LME WEEK 2019: Mixed trends for prices predicted for steel, iron ore, coking coal in 2020

A mixture of trends were forecast for steel, iron ore and coking coal prices in 2020 at the London Metal Exchange Ferrous Focus session this week.

“Steel is going to drift a bit lower, but not collapse,” Citi research analyst Tracy Liao told delegates on Thursday October 31, “[and] iron ore will go quite a bit lower, whereas coking coal prices will go up.” 

Liao said that while there has been slowdown in growth over the past two years in many regions, there was now an expectation, in advanced economies at least, to see a bottoming out in the first half of next year.

China, meanwhile, has had a strong performance in the real estate sector with low single-digit growth in real estate sales, she said, while in infrastructure – the second largest end-user sector for ferrous products – the year-to-date performance had been well below expectations and was struggling for growth.

The automotive sector, which consumes large quantities of flat steel, has been weak globally this year, she said, pointing to lower car sales in China, India and the European Union.

“It is a sector [that] is expected to have the most challenges over next two to three years,” she said, adding that while “we do expect China’s auto sales to stop falling,” doubts remained over the chances of a strong rebound.
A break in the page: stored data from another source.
Computed values

* monoclinic bismuth manganese trioxide (C2/c): r2SCAN+U Pugh's ductility index (B/G) 1.80, longitudinal elastic wave velocity (v_l) 4.70 km/s, shear sound velocity 2.66 km/s, Debye velocity 2.95 km/s, Debye temp. 379 K, amorphous limit of the lattice thermal conductivity 1.0 W m⁻¹ K⁻¹
* AuBaSn2 (Cmcm): DFT (r2SCAN) tin 5p occupation number per atom 3.1, Sn 5p-band center vs. E_F (occupied states) -2.93 eV
* Cr2NiO24P6V3 (P1): r2SCAN+U elastic stiffness constant C11 226 GPa, elastic stiffness constant C12 114 GPa, elastic stiffness constant C13 113 GPa, elastic stiffness constant C22 236 GPa, elastic stiffness constant C23 133 GPa, elastic stiffness constant C33 247 GPa
* LaO8P2V (C2): hybrid DFT (HSE06) maximum absolute local magnetic moment on V (atomic-sphere integration) 1.51 μ_B
* FeB-type hafnium monoboride: DFT (r2SCAN) intensity reflection coefficient at 450 nm 42 %, intensity reflection coefficient at 550 nm 42 %, intensity reflection coefficient at 633 nm 42 %, intensity reflection coefficient at 650 nm 42 %
* YGeBi (Cmcm): r2SCAN+rVV10 interband ε_2 at 0.5 eV 79, interband ε_2 at 0.75 eV 37, interband ε_2 at 1 eV 28, interband ε_2 at 1.25 eV 21, interband ε_2 at 1.5 eV 18, interband ε_2 at 2 eV 17
* CrO6Rh2 (P-31m): DFT (r2SCAN) mean atoms-in-molecules (AIM) basin volume for Cr 7.2 Å^3, mean atoms-in-molecules (AIM) basin volume for Rh 10.3 Å^3, mean atoms-in-molecules (AIM) basin volume for O 10.2 Å^3
* AlFe3Y2 (P6_3/mmc): DFT (r2SCAN) ε′(633 nm) 0.91, imaginary part of the dielectric constant at a wavelength of 633 nm 20
* Ca3LaSn2 (Pmc2_1): DFT (r2SCAN) calculated energy band gap 0.00 eV
* Mg2Pd3Sc3 (P6_3/mcm): DFT (r2SCAN) 400–700 nm absorption cross section per volume of a sphere in water in the small-particle limit 25 μm²/μm³, 700–1350 nm absorption cross section per volume of a sphere in water in the small-particle limit 4.4 μm²/μm³
* AuC2GaSc4 (P-6m2): DFT (r2SCAN) formation energy -0.67 eV per atom
* K2Na2P2S6 (C2/m): r2SCAN+rVV10 magnitude of C_Q(Na) 0.138 MHz, highest Na NQR frequency 0.069 MHz, EFG tensor eigenvalue V_zz for P -0.56 ×10²¹ V/m², asymmetry parameter η of the P EFG tensor 0.52
* NaFe3(SO4)2(OH)6 (C2): r2SCAN+U ΔE to next VB (same spin) 0.24 eV
* NbPt8Ta2 (C2/m): DFT (r2SCAN) interband ε_2 at 3 eV 27, interband ε_2 at 5 eV 12
* NaZn(OH)3·3H2O (P-1): hybrid DFT (HSE06) calculated energy band gap 5.63 eV
* AgZnGaSe3 (Cm): hybrid DFT (HSE06) calculated smallest direct gap 1.18 eV, calculated band gap with SOC 1.14 eV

The downbeat automotive market has been most evident in European hot rolled coil prices, which have fallen consistently so far this year. Having started 2019 at €520-530 per tonne ex-works, they were down to €415-425 per tonne ex-works by October 30.

In China – where relatively low inventories reflect healthy demand – steel mills have, nonetheless, been struggling on steelmaking margins, “drifting to almost zero now,” Liao said. “They’ve not been making a great profit, but they are financially resilient,” she added.

However, she warned that, away from China, steel mill margin were still under a huge amount of pressure, resulting in companies “running flat, or at break even.” 

In iron ore, Liao noted that it had been an eventful year so far in 2019, with supply disruptions resulting from accidents, maintenance and extreme weather events affecting major companies around the world and knocking out millions of tonnes of capacity.

But she said production and deliveries were now back on track, and the market was now likely to shift toward oversupply in the next two or three years.

Iron ore prices soared in the first half of 2019, with Fastmarkets’ iron ore 65% Fe blast furnace pellet index, cfr Qingdao, reaching a year-to-date high of $147.08 per tonne cfr Qingdao on July 5, up from $121.38 per tonne on January 4. Even so, Liao said the iron ore prices were not high enough to encourage much in terms of new capacity. 

With the trend for prices to gradually drift down, the path ahead could be bumpy, Liao told delegates. 

For coking coal, there was a different story, she said, because supply “does not have the same story as iron ore. There is a decent amount of capacity to return back to the market, which could put pressure on prices, giving it the opposite situations to iron ore.”

But Liao said that environmental issues and a lack of finance for coal projects, means that upcoming coking coal projects – those expected to start up over the next five to 10 years – were unlikely to result in large supply growth.

A higher intake of hard coking coal is predicted in China, where older, smaller furnaces are being phased out, replaced by bigger furnaces that require large amounts of hard coking coal, Liao said, adding that Australia was likely to be the only region that could grow its coking coal capacity over the next few years.

She predicted that iron ore prices will fall further next year, while coking coal prices could see some upside in 2020 before moving down in 2022.